■ Exercise
Using the document extract on landscapes in Vermeer's paintings, answer these questions in brief.
(a) How are the few 17th century references to his pictures described?
(b) Which painting is the text going to concentrate on?
(c) What does the author take to be the artist's major and "poetic" theme?
Top of Document extract
Vermeer is the most enigmatic of the painters. It is difficult to be altogether certain about his iconographic intentions, although it is evident that he had intellectually demanding programs. Little interpretative help is provided by his contemporaries. The few 17th century references to his pictures are cursory and iconographically unenlightening.
The concern here is the landscapes depicted on the walls of his paintings. In the case of The Concert, the painting we are going to concentrate on, though Goodman offers analysis on four more, it insets pictures that are integral elements of the tableaux themselves. Recent art-historical scholarship has demonstrated that the enframed figural paintings and maps placed in the paintings relate iconographically to the scenes transpiring in front of them. The landscapes hung on the walls, however, have scaped discussion, presumably because they have been seen as decorative fillers, paintings merely imitative of the style of contemporaneous pictorial landscapes, rather than as iconographically charged emblems that contribute to and expand on the meaning of the pictures. If other paintings on the wall have meaning, then why should not the landscapes?
Their symbolism becames apparent when one examines their analogues in literary landscapes, specifically some of the kind appearing in period love lyrics that were set to musical accompaniment. I believe that the meaning of the enframed lanscapes lies in what I take to be the artist`s major and “poetic” theme, the celebration of love and beauty.
Vermeer provided subtle clues to the meaning of his inset pictures by the fashionable performers with their musical instruments he placed in several of his paintings. Vermeerś landscapes are “poetic” and even “melodic”, in a very direct sense, paralleling and perhaps imitating, as they do, the natural landscapes in many contemporaneous lyrics and songs that dealt with wooing, courtship and beauty.
Bottom of Document extract
Top of Records
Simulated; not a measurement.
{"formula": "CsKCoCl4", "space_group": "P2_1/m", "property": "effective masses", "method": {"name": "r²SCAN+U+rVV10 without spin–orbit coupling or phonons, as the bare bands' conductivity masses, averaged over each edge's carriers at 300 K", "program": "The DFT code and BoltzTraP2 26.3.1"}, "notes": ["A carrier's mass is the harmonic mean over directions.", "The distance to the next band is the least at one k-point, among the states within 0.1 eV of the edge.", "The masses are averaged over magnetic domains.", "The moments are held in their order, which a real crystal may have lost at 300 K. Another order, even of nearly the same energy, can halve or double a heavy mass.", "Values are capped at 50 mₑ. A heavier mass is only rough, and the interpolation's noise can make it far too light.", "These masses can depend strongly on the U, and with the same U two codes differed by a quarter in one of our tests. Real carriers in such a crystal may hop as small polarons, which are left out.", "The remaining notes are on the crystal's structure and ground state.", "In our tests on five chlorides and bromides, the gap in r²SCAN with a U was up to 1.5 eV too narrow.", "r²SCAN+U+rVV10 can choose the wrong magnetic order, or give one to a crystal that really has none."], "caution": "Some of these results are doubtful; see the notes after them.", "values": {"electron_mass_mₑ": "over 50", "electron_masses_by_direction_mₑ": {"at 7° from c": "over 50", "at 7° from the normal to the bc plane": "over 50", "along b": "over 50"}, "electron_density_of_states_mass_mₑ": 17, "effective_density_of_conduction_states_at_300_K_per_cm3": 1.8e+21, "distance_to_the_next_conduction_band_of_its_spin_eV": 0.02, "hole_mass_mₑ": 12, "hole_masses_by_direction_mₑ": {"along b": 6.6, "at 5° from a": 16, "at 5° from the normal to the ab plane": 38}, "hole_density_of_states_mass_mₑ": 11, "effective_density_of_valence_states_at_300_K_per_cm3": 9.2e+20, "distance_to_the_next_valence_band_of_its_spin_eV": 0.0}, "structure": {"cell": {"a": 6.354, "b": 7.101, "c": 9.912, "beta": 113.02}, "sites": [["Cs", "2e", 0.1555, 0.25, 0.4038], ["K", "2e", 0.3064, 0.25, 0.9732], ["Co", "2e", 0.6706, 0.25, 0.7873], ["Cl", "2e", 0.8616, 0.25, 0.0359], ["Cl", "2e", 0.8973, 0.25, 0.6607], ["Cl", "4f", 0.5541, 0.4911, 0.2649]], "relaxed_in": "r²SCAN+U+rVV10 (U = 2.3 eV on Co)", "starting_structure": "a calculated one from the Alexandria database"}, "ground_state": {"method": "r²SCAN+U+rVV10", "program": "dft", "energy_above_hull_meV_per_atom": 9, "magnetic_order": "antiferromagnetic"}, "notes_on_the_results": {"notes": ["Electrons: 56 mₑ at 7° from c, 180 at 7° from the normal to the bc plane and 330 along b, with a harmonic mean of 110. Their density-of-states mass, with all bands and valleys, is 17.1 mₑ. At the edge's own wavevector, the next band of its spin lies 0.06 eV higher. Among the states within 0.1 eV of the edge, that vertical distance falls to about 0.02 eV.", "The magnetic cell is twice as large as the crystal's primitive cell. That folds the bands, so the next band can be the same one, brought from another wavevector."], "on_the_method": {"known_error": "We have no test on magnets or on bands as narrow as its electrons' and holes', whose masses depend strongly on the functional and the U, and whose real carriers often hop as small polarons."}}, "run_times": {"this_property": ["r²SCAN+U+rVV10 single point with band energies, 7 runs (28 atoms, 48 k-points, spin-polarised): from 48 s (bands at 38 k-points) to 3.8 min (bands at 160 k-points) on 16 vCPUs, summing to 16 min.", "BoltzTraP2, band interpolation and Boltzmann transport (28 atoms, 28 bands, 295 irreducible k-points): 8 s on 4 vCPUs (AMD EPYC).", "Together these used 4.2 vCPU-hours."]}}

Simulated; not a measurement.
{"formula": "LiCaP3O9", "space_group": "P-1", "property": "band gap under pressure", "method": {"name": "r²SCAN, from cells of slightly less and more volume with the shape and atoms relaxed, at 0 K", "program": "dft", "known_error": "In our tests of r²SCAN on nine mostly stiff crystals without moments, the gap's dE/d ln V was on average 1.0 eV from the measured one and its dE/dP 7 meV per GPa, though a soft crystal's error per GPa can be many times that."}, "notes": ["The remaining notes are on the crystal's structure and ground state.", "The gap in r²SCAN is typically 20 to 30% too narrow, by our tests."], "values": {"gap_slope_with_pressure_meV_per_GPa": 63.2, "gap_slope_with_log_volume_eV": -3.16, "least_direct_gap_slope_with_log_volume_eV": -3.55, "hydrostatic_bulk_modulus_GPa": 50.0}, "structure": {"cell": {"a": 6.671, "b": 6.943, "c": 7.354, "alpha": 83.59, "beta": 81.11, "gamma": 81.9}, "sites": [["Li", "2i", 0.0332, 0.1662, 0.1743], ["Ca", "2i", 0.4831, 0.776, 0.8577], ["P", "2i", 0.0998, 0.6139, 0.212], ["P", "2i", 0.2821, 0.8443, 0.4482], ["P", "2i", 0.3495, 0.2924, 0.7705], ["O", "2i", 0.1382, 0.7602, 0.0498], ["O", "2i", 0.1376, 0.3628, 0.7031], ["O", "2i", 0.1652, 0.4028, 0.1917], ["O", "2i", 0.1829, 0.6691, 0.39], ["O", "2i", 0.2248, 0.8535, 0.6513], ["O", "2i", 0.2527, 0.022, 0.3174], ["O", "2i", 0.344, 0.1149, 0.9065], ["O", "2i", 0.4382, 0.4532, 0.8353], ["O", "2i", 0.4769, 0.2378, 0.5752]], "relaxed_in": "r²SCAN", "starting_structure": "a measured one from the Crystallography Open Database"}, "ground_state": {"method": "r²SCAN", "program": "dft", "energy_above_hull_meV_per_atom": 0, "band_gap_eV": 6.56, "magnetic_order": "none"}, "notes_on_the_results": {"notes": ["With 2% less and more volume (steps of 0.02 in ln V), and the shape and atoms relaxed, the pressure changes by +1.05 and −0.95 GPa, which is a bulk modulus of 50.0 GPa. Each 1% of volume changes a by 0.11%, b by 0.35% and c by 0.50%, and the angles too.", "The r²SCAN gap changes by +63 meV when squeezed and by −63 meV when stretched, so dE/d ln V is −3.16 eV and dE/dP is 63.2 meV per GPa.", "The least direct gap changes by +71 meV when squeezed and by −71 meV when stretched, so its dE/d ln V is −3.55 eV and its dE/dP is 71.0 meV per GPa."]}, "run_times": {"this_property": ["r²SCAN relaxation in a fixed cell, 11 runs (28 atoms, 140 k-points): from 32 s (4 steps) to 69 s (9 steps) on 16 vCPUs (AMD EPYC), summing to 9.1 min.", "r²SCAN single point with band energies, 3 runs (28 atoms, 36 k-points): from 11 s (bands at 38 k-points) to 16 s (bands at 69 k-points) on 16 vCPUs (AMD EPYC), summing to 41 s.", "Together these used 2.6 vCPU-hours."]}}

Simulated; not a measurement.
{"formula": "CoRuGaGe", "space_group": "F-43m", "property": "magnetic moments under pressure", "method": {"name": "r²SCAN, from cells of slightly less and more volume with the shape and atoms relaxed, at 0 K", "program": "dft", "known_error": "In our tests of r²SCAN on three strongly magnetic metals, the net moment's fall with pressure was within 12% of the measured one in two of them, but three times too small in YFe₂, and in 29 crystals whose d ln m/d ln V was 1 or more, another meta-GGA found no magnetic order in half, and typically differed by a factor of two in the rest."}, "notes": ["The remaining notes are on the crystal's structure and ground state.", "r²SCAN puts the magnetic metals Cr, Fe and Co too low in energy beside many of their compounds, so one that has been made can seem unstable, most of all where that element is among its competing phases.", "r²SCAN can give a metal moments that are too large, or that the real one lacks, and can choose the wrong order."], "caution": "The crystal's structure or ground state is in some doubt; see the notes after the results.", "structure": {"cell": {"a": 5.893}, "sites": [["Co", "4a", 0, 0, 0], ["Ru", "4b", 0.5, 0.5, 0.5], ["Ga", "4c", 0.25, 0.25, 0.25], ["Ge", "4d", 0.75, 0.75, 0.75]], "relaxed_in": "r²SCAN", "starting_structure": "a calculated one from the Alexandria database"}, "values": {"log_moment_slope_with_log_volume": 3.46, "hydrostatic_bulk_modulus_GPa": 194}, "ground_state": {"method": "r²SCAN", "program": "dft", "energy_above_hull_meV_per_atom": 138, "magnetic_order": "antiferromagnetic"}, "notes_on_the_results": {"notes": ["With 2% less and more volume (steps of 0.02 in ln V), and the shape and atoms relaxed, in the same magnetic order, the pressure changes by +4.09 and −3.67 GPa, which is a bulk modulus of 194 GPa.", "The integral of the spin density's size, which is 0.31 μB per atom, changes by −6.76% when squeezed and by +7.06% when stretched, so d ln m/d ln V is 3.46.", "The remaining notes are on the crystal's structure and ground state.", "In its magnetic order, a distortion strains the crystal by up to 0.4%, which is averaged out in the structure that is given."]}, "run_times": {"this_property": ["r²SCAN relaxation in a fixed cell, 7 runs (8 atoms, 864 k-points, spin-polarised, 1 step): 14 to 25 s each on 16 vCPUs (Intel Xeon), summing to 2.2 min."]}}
Bottom of Records
■ Exercise solution
(a) They are described as cursory and iconographically unenlightening.
(b) It is going to concentrate on The Concert.
(c) The author takes it to be the celebration of love and beauty.